Hart Crane (1899–1933)

From 1927 to 1928, Crane lived in Pasadena, California, where he worked as a personal secretary. His advancement suffered from self-indulgence in alcohol and sex followed by bouts of self-pity and abusive language. He changed his residence frequently, which took him all over Manhattan, particularly Greenwich Village and along the East River overlooking the Brooklyn Bridge. Crane completed two symbolic poetry suites: White Buildings (1926), introduced by admirer Allen Tate, and The Bridge (1930), a mystical American epic. These works earned Crane Poetry magazine's Helen Haire Levinson Prize, a 1931 Guggenheim Fellowship, and lasting tribute as a major American poet.

Crane's surge of critical acclaim came too late to rescue him from ruinous debauchery and fistfights, exacerbated by the disapproval of his family and friends. A failed love affair with Peggy Baird Cowley ended Crane's illusion of a heterosexual lifestyle. With the collapse of his plans for an Indian epic, Montezuma, he sank into exaggerated paranoia and made a show of suicide by drinking iodine and mercurochrome. Released from jail for disturbing the peace, he returned from a sojourn in Mexico in low spirits, the result of a quickening of intermittent manias.

:::

## Problem to solve
Decide whether each of these statements agrees with the passage on Hart Crane, answering yes or no and quoting the deciding words exactly: (a) Crane worked as a personal secretary while living in Pasadena; (b) White Buildings was introduced by Peggy Baird Cowley; (c) critical acclaim reached Crane in time to rescue him from debauchery.

## Data

:::

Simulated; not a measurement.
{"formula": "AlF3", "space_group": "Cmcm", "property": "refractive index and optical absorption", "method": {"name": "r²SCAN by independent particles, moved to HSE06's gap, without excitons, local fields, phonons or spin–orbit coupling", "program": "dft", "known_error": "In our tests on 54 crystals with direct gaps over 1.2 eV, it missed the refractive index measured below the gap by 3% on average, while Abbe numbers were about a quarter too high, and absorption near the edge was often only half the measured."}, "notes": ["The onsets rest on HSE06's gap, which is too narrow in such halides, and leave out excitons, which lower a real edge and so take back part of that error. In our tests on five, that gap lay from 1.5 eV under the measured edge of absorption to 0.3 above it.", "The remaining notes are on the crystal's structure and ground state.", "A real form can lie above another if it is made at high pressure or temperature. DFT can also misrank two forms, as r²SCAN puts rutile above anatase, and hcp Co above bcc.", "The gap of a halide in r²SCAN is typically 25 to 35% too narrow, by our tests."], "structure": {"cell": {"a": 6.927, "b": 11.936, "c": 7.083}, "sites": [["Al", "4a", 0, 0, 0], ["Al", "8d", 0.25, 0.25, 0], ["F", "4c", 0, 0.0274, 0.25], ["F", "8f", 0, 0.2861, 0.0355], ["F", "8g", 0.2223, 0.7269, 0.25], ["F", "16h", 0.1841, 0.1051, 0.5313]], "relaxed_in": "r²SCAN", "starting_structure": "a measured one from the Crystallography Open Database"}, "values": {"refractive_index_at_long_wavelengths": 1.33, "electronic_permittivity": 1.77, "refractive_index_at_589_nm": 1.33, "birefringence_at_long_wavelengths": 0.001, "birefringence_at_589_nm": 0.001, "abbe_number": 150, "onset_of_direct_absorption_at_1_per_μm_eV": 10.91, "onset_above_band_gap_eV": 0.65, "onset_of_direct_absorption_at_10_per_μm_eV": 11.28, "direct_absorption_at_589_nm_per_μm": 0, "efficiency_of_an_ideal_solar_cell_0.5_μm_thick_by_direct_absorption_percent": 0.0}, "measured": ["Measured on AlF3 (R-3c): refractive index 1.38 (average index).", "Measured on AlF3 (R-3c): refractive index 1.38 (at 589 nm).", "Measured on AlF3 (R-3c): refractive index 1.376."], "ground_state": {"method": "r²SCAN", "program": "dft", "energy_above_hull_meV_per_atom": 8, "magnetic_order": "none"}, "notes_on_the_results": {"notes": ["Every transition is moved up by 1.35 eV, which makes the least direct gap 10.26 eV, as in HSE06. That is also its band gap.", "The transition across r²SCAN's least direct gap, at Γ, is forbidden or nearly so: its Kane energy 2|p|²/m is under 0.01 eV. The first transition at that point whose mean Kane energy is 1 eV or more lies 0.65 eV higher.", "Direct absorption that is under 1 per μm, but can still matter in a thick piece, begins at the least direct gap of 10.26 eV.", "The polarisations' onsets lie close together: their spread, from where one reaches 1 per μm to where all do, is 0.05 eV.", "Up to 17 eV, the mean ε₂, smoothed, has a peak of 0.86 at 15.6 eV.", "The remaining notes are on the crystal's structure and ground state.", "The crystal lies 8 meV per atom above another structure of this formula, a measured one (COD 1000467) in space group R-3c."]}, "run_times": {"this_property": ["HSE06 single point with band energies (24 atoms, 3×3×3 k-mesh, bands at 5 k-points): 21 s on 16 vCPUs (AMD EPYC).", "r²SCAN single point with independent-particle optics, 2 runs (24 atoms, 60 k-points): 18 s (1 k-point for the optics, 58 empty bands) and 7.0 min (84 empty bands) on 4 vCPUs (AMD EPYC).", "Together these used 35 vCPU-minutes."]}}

:::

## Output for this exercise
(a) Yes: "Crane lived in Pasadena, California, where he worked as a personal secretary"
(b) No: "White Buildings (1926), introduced by admirer Allen Tate"
(c) No: "came too late to rescue him from ruinous debauchery and fistfights"